Prose & Cons: Can*Con 2016, Saturday

Saturday I had no scheduled commitments, so I was free to hit the dealer room, attend panels and chat in hallways. I started with Weird and Different Sensory Perceptions in Animals, moderated by Julie Czerneda. There were other panels I liked at the same time, but I chose the animal science one for the implications about aliens and their possible senses. Scientist/authors Agnes Cadieux, Madona Skaff, Max Turner and Nina Munteanu were all entertaining.

After that, I went to two fantasy reading sessions. Leah Bobet was paired up with K.V. Johansen. I wanted to meet Leah, because she was on the panel I was going to moderate on Sunday. Besides, her Inheritance of Ashes just won the YA Aurora, and I wanted to hear a little of it in the author’s voice. I found it very moving. After that, I stayed put for readings by Gabrielle Harbowy and Fanny Darling because I like them, and Lesley Donaldson, who I was curious about. Fun all around.

Then science again, a panel called The First Great Terraforming Project: Earth, moderated by Ed Willett, with panellists Alyx Dellamonica, Katrina Guy, Nina Munteanu and Alison Sinclair. I took a fine workshop with Nina last year, and I wanted to see Alyx because she won the English Novel Aurora for Daughter of No Nation, a book I very much enjoyed. The panel looked at how the Dust Bowl was a man-made disaster, and what we can learn about undoing that kind of damage. We can change things if we try.

Next up was the Daw author reading, the one with the raffle. Tanya Huff, Violette Malan, Julie Czernada and Ed Willett all share not only a publisher, but also an agent. Laugh-out-loud stories about their interactions with her. Also, swag! I won the last book package, a set of books in the Confederation Series by Tanya Huff, the Author Guest of Honour. It was a generous set: three hardcovers and a trade paperback. Good thing I brought a big half-empty suitcase.

Took a lunch break even though I had highlighted three panels in the next time slot. Sacrifices must be made. Also, I needed to take that heavy stack of books back to my room.

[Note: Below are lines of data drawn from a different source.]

Simulation summary

Q: What does BEEF-vdW on rev-vdW-DF2 geometries give for an ordered monolayer of the phosphonic acid C12H11O3P (R-PO(OH)2 → RPO3H* + ½ H2, R = biphenyl-4-yl) on adsorbate-free TiN(100) (remark: not checked against measurements; a small difference, which magnifies errors)?
A: The reaction energy per added molecule (on going from 3.20 to 3.74 per nm², negative if favourable) is -3.0 eV and the reaction energy per added molecule (on going from 3.74 to 4.48 per nm², negative if favourable) is -0.7 eV.

Task: estimate the LDA on r2SCAN+rVV10 geometries result for a ferroelectric o-phase (Pca21) Hf0.5Zr0.5O2 (001) layer between two grounded W (110) contacts (8 cation planes thick, ordered alloy, bcc W strained to fit the film, abrupt single-domain model, polarization counted from cubic fluorite, with Ta in place of all the outermost cations and 1/2 O added for each outermost cation at its top interface, at the top electrode) (remark: the same calculation in r2SCAN+rVV10 missed its lab check; includes any change in the interface's bonding).
Answer: change in the electron barrier on polarization switching (pointing away from the electrode minus toward it) 0.68 eV

Task: estimate the harmonic transition-state theory on rev-vdW-DF2 result for the reaction RhCp(CO)2* + O* → Rh(cyclo[CCHCHCHCH])(CO)2* + OH* on Rh(211) (remark: this method missed its lab check on barriers; a bond is so stretched that an adsorbate may be little more than its pieces; the barrier may be far too high, as the path may not begin at the reactant's lowest pose).
Answer: log10 of the forward rate constant in s⁻¹ (200 °C, per site at unit coverages) -1.4, log10 of the forward rate constant in s⁻¹ (300 °C, per site at unit coverages) 1.1 and log10 of the forward rate constant in s⁻¹ (400 °C, per site at unit coverages) 2.9

Q: What does PBE0-D3(BJ) give for the gas-phase reaction SiHMe3 + NH3 → SiMe3(NH2) + H2 (remark: not checked against measurements; the barrier from the reactants' complex may be much higher)?
A: The activation enthalpy at 298 K (one step, from separated reactants) is 161.1 kJ/mol and the activation entropy at 298 K and 1 bar (one step, from separated reactants) is -144 J/(mol K).

Task: estimate the DFT-r2SCAN result for a Zn atom (bonded to 4 O at 1.89 to 2.09 Å) in InGaZnO4 (amorphous, low density, 4.75 g/cm³) (pristine, quenched model 1) (remark: such values missed their lab check; a learned potential made the glass).
Answer: quadrupole coupling C_Q of ⁶⁷Zn 26.1 MHz and field-gradient asymmetry η 0.58

Task: estimate the ωB97M-V//r2SCAN+rVV10 result for the etch reaction 1/2 La2O3(s) + 3 Hacac(g) → La(acac)3(g) + 1.5 H2O(g) of La2O3(s) (space group P-3m1) (remark: only r2SCAN+rVV10 has a lab check's verdict).
Answer: overall reaction energy per atom removed -0.46 eV

Task: estimate the PBE0-D3(BJ) result for the gas-phase reaction SiF3(NEtMe) → SiF2(NEtMe) + F.
Answer: bond dissociation enthalpy at 298 K 650.8 kJ/mol and reaction entropy at 298 K and 1 bar 147 J/(mol K)

Q: What does PBE0-D3(BJ)//ωB97X-D3(BJ) give for the gas-phase dissociative ionization e⁻ + Si(NMe2)2(OMe) → Si(NMe2)2 + OCH3⁺ (rearranged) + 2 e⁻ (remark: not checked against measurements)?
A: The thermochemical threshold energy at 0 K is 10.22 eV.

Task: estimate the RPBE//r2SCAN+rVV10 result for the reaction SiH4(g) → SiH3* + H* (dissociative adsorption; SiH3 goes to the Sb atom and H to the Si atom) at the two atoms of one dimer (bare Si and bare Sb) on clean Si(001)-(2×1) (surface cell area 2.36 nm²) (remark: not checked against measurements).
Answer: adsorption energy before reaction (negative if bound) 0.17 eV and reaction energy (from the separated reactants to the product, at the best site found) -0.31 eV

Task: estimate the r2SCAN on r2SCAN+rVV10 geometries result for a freestanding (001)-oriented antipolar Pbca HfO2 thin film with a thickness of 6 cation layers (Miller indices referred to a 10.0 × 5.2 × 5.0 Å cell, 2 H2O adsorbed per 52 Å² surface cell on each side) (remark: not checked against measurements).
Answer: energy relative to the bulk monoclinic (P21/c) phase and free H2O at 0 K 257.0 meV per cation and energy of the crystal that it was cut from relative to the bulk monoclinic (P21/c) phase 44.1 meV per cation

Task: estimate the r2SCAN-D4//ωB97X-D3(BJ) result for the gas-phase protolysis MoH2Cp2 + HCOOH → MoH2(HCOO)Cp + CpH (remark: the same calculation in ωB97M-V missed its lab check on transition metals' reaction enthalpies; a ground state's spin is unsure).
Answer: reaction enthalpy at 298 K 135.0 kJ/mol

Task: estimate the PBEsol on r2SCAN geometries result for gold interstitial in amorphous W2C (initial guess: largest voids, structure relaxed, mean across sites) (remark: not checked against measurements; a learned potential made the glass; the glass settled further at some sites).
Answer: solution energy (against bulk Au) 1.94 eV

Task: estimate the ωB97X-D3(BJ) result for gaseous AlCl(NEt2)⁻ (singlet, anion of: chloro(diethylamido)aluminium).
Answer: Hirshfeld charge on the Al atom -0.13 e, Hirshfeld charge on the Cl atom -0.41 e and Hirshfeld charge on the diethylamido ligand -0.46 e

Q: What does ωB97M-V/SMD//B3LYP-D4 with 12 explicit outer waters and a learned potential's vibrations give for the aqueous conversion of [Mn(NH2OH)2(H2O)4]²⁺ (octahedral, sextet, ligand bound by 1 O on N and 1 amine N, protonated at O on N and amine N) to [Mn(NH2OH)2(H2O)4]²⁺ (octahedral, sextet, ligand bound by 2 O on N, protonated at amine N ×2) (ligand, in any protonation state: hydroxylamine) (remark: not checked against measurements; unsure by about 10 kJ/mol)?
A: The standard Gibbs energy change at 25 °C is 12.0 kJ/mol.

Q: What does RPBE//r2SCAN+rVV10 give for the reaction O-Ru(C5H5)* + H2O → O-Ru(OH)* + CpH (co-reactant's ligand exchange; following O-H* + RuCp2 → O-Ru(C5H5)* + CpH; the grafted Ru is bonded to one O and one OH of the surface) on α-cristobalite SiO2(101) surface with a single-silanol density of 4.9 nm⁻² (surface cell area 1.63 nm²) (remark: not checked against measurements)?
A: The adsorption energy before reaction (negative if bound) is -0.50 eV, the reaction energy (from the separated reactants to the separated products) is 2.32 eV, the reaction energy (from the separated reactants to the adsorbed products, before desorption) is 0.34 eV and the desorption energy of the gaseous product is 1.98 eV.

Q: What does r2SCAN+rVV10 give for the reaction O-H* + MoO2Cl2 → O-MoO2Cl* + HCl at a full inhibitor layer of butanethiol (bound by BuSH + OH* → C4H9S* + H2O; 3.1 per nm²), less one molecule per cell, on amorphous Ta2O5 surface bearing 4.7 OH groups per nm² (1.27 nm² surface unit cell) (remark: an unconfirmed saddle; one patch of a glass that a learned potential made; the slab has a lower form)?
A: The reacting H-Cl distance at the transition state is 1.51 Å, the reacting Mo-O distance at the transition state is 2.01 Å, the reacting O-H distance at the transition state is 1.26 Å and the reacting Mo-Cl distance at the transition state is 2.96 Å.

After lunch, back for some more readings. The Young Explorer’s Adventure Guide 2017 is the third in a series from Dreaming Robot, a press I approve of because a) they have good science fiction for young readers and b) they publish some of my friends. They were next on my list of places to query when I was offered a contract by Five Rivers. Angeline Woon went first, with a story from the 2016 book. I was fascinated, and thrilled to discover when I got home that my Kickstarter contribution gets me all three books in the series. Brandon Crilly is a long-time friend from Can*Con. We’ve shared anxious minutes as we waited to pitch the same publishers, and wished each other luck. He has a story coming in the 2017 Adventure Guide. Eric Choi, the convention’s Science Guest of Honour is in it too. He’s an aerospace engineer, and his story is about helicopter medevacs on Mars. I am eager to read the entire story because of my love of Alternative Aviation generally, and Sky-Fi in particular.

Squeezed in a quick RPG battle with Brandon, which I won by the skin of my teeth, then I stayed in the room as it turned over for Eric’s kaffeeklatsch. Science! We heard about his day job working with satellites, and I got to ask a question or two about Martian helicopter design, and we exchanged business cards because of our shared love of strange flying machines.

I started the evening with another Coffee Chat: How to Make an Anthology. Unfortunately, Gabrielle Harbowy wasn’t feeling well, and had to skip the session. Lucas Law filled in, joining Julie Czernada and Eric Choi. Lucas was a co-editor, with Susan Forest, of Strangers Among Us, which is generating very positive talk. Disclosure: I know several of the authors. I had no idea how anthologies were designed, so this session was pretty cool. The editors have a plan, and you should read an anthology from start to finish, in order.

Next I went to a panel on Authors Selling Books at Conventions moderated by Robin Riopelle. Jay Odjick colourfully illustrated the concept that the author is the brand, while the books are just the merchandise. Benoit Chartier had tips on how to evaluate different cons, and Pat Flewwelling talked about how the Myth Hawkers travelling bookstore offers a solution for indie authors and small presses that cannot miss everything else to staff a book table for three days.

Ended the day at the Can*Con party and talked about flying with fellow pilot Roger Czerneda. His father set the record for the longest non-stop flight in a plane with four piston engines: Hawaii to North Bay in an Argosy. The record will likely stand, because they don’t make planes like that any more. My uncle Leonard flew a Supermarine Walrus in the years leading up to World War Two. They don’t make planes like that any more, either.